### TEXT UNDER STUDY
--

I heard on the news earlier that donations to the fund are expected to top a billion dollars by the weekend. That's pretty amazing if it turns out to be true.

Susan said...

Given the international outpourings of shock and sorrow, I would guess it's possible. There have been some very substantial donations so far.

Unknown said...

I'm so pleased to learn that the oak has been stockpiled. That was my first thought when I saw the flames. It is sad , though, to lose such ancient wood which has done a yeoman's work all these years. Agnes Poirier's piece is very moving, thanks. And thanks for your info.
Jocelyn

Susan said...

I've just seen pictures of the coq that was atop the spire. It has been found in the rubble, dented but quite reparable. You would never know it had been in a fire. It must have toppled off and landed in a safe place. They don't know yet if the holy relics such as one of the thorns from the crown of thorns is still within the body of the coq.

chm said...

A similar fire in Nantes gutted the roof of the cathedral in 1972. In the restoration there, the wood beams were replaced by concrete. Ainsi, on remplace la charpente en bois d'origine par une structure en béton (seuls les liteaux retenant les ardoises sont en bois). I wonder if, with Notre-Dame, the ancient woodwork could be replaced by a lighter metallic structure, instead of concrete, to anchor the roof?

chm said...

Where's M. Eiffel when we need him?

Ken Broadhurst said...

--

### EXERCISE GOAL
In the comments on the Notre-Dame fire, which names stand directly before "said..."? List each one once, in order of first appearance.

### GIVEN MATERIAL
--

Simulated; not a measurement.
{"formula": "La6Ag2In", "space_group": "Immm", "property": "electric field gradients and quadrupole couplings", "method": {"name": "r²SCAN", "program": "dft", "known_error": "In our tests on 74 crystals, 83 quadrupole couplings of various elements lay typically 10% from the measured ones, and within 25% four times in five, though small ones can be far off."}, "notes": ["The gradients are for atoms at rest. Vzz is the tensor's principal value of largest size. A coupling is the size of eQVzz/h, for the isotope's tabulated quadrupole moment Q (Stone, IAEA, INDC(NDS)-0833, 2021). A site's number counts its element's sites in the structure's order.", "Spin–orbit coupling is left out, which can move the gradients at and beside In. In our tests it moved some heavy elements' by next to nothing, and Bi's in Bi₂Se₃ by over half."], "caution": "Some of these results are doubtful; see the notes after them.", "values": {"sites": {"La1": {"Vzz_1e21_V_per_m2": 12.0, "asymmetry": 0.37, "isotope": "139La", "quadrupole_coupling_size_MHz": 59.9, "highest_NQR_line_MHz": 12.7}, "La2": {"Vzz_1e21_V_per_m2": -6.53, "asymmetry": 0.03, "isotope": "139La", "quadrupole_coupling_size_MHz": 32.5, "highest_NQR_line_MHz": 6.97}, "La3": {"Vzz_1e21_V_per_m2": -9.35, "asymmetry": 0.46, "isotope": "139La", "quadrupole_coupling_size_MHz": 46.6, "highest_NQR_line_MHz": 9.76}, "Ag1": {"Vzz_1e21_V_per_m2": 8.89, "asymmetry": 0.72}, "Ag2": {"Vzz_1e21_V_per_m2": -8.11, "asymmetry": 0.07}, "In1": {"Vzz_1e21_V_per_m2": 4.8, "asymmetry": 0.92, "Vzz_axis": "along b", "isotope": "115In", "quadrupole_coupling_size_MHz": 89.6, "highest_NQR_line_MHz": 13.9}, "In2": {"Vzz_1e21_V_per_m2": -3.76, "asymmetry": 0.37, "Vzz_axis": "along b", "isotope": "115In", "quadrupole_coupling_size_MHz": 70.2, "highest_NQR_line_MHz": 11.6}}}, "structure": {"cell": {"a": 10.298, "b": 10.579, "c": 10.752}, "sites": [["La", "8l", 0, 0.3007, 0.2442], ["La", "8m", 0.2204, 0, 0.1778], ["La", "8n", 0.2726, 0.3176, 0], ["Ag", "4g", 0, 0.1382, 0], ["Ag", "4i", 0, 0, 0.3712], ["In", "2b", 0, 0.5, 0.5], ["In", "2d", 0.5, 0, 0.5]], "relaxed_in": "r²SCAN", "starting_structure": "a calculated one from the Alexandria database"}, "ground_state": {"method": "r²SCAN", "program": "dft", "energy_above_hull_meV_per_atom": 53, "magnetic_order": "none"}, "notes_on_the_results": {"notes": ["By Löwdin's projections, In1's p orbital along the axis of Vzz holds 0.84 electrons, and the two across it 0.81 each on average; In2's p orbital along the axis of Vzz holds 0.80 electrons, and the two across it 0.78 each on average. These counts move charge from anions to cations, so they compare only between sites with like neighbours, and to about 0.03 electron. In our tests an imbalance of under 0.2 electron followed the gradient poorly.", "At La1, La2, La3, Ag1 and Ag2, a coarser mesh of k-points may change the gradient by up to a quarter, or by 0.04 × 10²¹ V/m² where it is small.", "Where the asymmetry is near 1, Vzz's sign and axis say little."]}, "run_times": {"this_property": ["r²SCAN single point with electric field gradients, 2 runs (18 atoms): 32 s (192 k-points) and 41 s (7×7×7 k-mesh) on 16 vCPUs (Intel Xeon).", "r²SCAN single point (18 atoms, 192 k-points): 46 s on 16 vCPUs (Intel Xeon).", "Together these used 32 vCPU-minutes."]}}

--

### OUTPUT FOR THIS TASK
Susan, Unknown, chm, Ken Broadhurst